A sunny afternoon is perhaps not the perfect time to see one of Ibsen’s more ponderous plays, but this tale of the morally oppressive house of Pastor Rosmer, the memory of his drowned wife, and the political machinations in the upcoming election has a lot of relevance to what’s happening in the UK right now.
Ian Rickson’s production finds the humour within the text and translation (by Duncan MacMillan) despite the constant feeling, quite rightly, that disaster is just around the corner. With perceptive comments about the power of the press to bring influence from good or bad, the play retains its power to connect.
John Rosmer (Tom Burke) has lost his faith and has been swayed to the political left, personified by disgraced Peter Mortensgaard (Jake Fairbrother) who was cast out for having a child with a married woman, and who now publishes the leftist newspaper The Lighthouse.

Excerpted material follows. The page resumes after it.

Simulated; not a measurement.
{"title": "A matched pair for the selective deposition of Mo: MoCl₅, with BuSH as the inhibitor, on Mo(110) and on chlorinated HfO₂", "precursor": "MoCl₅ [molybdenum pentachloride]", "inhibitor": "BuSH [butanethiol]", "series": ["Selective deposition: MoCl₅ [molybdenum pentachloride], after BuSH [butanethiol], on two surfaces. The first is bare Mo(110), and the second is each member in turn"], "method": "Plane-wave PAW DFT, on periodic slabs. Learned potentials quenched any glass and proposed the poses and paths, and r²SCAN+rVV10 refined the lowest, so it gives the structures, bond lengths and charges. The other functionals' energies are single points on those structures, with hybrids only where the slab has a gap. A lower pose or path may exist, and only a few sorts of first reaction were searched. On a layer those were up to three sorts at what is left of the surface, and one attack on the inhibitor.", "known_errors": "Such calculations failed our test of whether they predict a measured selectivity. A kinetic rule, which we fixed beforehand, turned their energies into a call of growth on one surface, on the other, or with no selectivity. It was right for 22 of 50 published cases (44%), where always saying “no selectivity” is right for 25. Of the 25 selective cases it got 6 and had 3 backwards, and it called 9 of the other 25 selective. Where all the functionals agreed it was right for 19 of 38. On 24 further cases it got 11, as does that same guess. This tests the slabs, the energies and that rule together, and says nothing of any one energy's accuracy. The simpler comparisons of rates that are given here weren't tested themselves, and neither they nor the methods' agreement should be read as a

Governor Kroll (Giles Terera) whose dead sister had been married to Rosmer, represents the right-wing of politics, against any talk of equality and a strong upholder of what he sees is the decent way of living (marriage, children, the Church, sobriety). He reveres the ancestors of Rosmersholm, a set of unsmiling men depicted in portraits which line the walls of the large dining room in which we first find ourselves.
Into this house we also find Rebecca West (Hayley Atwell), who had been a friend to both the Rosmers, and who is a liberated, independent thinker with a shadowy past. In contrast to her is Mrs Helseth (Lucy Briers), long-time housekeeper, who gets her opinions from the traditional paper The Tribune, yet acknowledges that women “are all human”.
There is also an academic idealist, come to grief, in the person of Ulrik Brendel (Peter Wight), who turns up to Rosmersholm in rags, to call in favours from his former pupil and protege. His assumption that the people can think for themselves also comes to grief.
Rae Smith’s set is huge and oppressive, with cavernous space and triple height doors and windows, with Rosmer’s bedroom showing the spaces where his cross and (presumably) portrait of his dead wife once graced the wall.
At first the house is in darkness, furniture shrouded, dead flowers; then it opened up to represent something of the insight Rosmer thinks he has gained of the world.
When he tells his bewildered servants “I do not think I am better than you” and gives them fresh flowers to take back to their families, this is mainly received in silence, save one manservant who skips briefly on his way to the door.
The ending is bleak, and cleverly indicated as the stage floods with water as the mill wheel fails to keep the river moving. This is an important new reading of Rosmersholm, which deserves a bit more interest from audiences.